Problem description: Which lines have the string "levels"? Copy all of them from the entries below.

Information shown:
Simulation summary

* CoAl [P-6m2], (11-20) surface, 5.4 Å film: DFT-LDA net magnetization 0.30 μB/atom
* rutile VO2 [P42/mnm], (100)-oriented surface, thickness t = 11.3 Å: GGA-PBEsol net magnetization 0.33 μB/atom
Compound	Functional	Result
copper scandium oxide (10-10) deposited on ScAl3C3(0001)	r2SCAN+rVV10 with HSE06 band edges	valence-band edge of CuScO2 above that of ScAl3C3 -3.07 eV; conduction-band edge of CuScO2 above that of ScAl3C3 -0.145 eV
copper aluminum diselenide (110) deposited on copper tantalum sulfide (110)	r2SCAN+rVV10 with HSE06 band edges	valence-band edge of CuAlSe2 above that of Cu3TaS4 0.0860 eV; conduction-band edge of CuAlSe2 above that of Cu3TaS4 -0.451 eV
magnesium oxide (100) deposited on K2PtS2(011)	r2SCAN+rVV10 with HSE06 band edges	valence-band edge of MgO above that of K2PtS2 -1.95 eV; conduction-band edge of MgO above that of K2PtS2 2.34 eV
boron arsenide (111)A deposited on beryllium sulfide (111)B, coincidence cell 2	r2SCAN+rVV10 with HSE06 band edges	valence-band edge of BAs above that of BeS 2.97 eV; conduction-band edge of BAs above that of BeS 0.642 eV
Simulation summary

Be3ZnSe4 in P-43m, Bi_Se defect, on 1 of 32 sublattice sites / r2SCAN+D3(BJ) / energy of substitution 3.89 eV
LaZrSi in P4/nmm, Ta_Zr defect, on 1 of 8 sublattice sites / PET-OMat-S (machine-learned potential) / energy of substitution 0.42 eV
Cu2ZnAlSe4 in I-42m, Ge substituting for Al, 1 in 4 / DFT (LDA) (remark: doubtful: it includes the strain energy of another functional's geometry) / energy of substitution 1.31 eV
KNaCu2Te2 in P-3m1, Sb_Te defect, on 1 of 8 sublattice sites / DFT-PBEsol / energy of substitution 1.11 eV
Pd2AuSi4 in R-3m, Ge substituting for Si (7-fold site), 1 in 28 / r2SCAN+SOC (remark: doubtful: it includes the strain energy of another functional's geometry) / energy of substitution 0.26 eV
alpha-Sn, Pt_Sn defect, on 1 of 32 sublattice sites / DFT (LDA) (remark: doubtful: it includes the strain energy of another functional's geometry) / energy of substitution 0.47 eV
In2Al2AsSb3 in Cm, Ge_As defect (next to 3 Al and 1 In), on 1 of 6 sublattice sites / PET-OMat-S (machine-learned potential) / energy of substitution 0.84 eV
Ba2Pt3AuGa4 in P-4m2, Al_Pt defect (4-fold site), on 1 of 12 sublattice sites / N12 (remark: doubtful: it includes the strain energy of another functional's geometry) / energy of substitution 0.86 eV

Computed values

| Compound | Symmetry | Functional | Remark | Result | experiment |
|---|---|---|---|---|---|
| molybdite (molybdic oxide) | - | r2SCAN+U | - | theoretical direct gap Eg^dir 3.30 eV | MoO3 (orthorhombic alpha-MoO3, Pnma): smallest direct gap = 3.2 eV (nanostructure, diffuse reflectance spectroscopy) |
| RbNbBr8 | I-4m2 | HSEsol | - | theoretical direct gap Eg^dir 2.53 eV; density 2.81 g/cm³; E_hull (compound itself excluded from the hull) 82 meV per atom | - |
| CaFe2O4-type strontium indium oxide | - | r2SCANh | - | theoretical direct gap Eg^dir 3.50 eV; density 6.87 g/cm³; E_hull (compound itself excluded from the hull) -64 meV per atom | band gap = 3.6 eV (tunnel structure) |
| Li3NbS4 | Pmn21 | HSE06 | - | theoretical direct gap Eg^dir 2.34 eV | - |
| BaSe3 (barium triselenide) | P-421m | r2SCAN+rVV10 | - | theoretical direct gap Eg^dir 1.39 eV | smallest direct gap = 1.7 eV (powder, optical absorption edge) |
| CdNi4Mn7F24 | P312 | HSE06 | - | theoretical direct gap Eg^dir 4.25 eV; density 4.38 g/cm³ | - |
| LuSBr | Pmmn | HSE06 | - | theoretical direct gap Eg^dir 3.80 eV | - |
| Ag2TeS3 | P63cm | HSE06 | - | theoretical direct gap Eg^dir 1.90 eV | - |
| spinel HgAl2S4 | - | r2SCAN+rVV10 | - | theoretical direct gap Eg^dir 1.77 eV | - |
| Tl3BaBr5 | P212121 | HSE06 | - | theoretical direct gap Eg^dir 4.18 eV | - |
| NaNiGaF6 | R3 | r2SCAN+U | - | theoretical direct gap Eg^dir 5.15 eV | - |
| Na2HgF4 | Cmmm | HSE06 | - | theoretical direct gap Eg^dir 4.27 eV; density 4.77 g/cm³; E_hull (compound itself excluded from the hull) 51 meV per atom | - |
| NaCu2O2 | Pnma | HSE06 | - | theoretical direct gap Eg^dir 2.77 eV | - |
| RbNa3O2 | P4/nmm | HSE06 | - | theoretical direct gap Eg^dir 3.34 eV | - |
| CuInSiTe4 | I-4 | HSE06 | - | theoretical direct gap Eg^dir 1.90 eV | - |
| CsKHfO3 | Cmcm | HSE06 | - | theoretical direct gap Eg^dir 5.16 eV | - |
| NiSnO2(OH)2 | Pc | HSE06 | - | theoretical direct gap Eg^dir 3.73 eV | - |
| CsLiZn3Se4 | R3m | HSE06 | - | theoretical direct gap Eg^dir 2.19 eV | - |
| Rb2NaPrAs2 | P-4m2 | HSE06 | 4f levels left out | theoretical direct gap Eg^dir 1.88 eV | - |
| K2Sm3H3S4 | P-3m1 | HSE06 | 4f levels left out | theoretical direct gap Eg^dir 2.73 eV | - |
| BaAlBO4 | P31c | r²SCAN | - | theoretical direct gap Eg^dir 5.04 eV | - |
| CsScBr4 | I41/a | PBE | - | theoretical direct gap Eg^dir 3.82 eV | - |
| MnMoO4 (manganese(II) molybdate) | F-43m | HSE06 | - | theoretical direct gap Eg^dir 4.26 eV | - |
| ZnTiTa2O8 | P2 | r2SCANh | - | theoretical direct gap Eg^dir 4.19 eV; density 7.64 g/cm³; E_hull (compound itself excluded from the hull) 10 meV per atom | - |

Answer space:
| Rb2NaPrAs2 | P-4m2 | HSE06 | 4f levels left out | theoretical direct gap Eg^dir 1.88 eV | - |
| K2Sm3H3S4 | P-3m1 | HSE06 | 4f levels left out | theoretical direct gap Eg^dir 2.73 eV | - |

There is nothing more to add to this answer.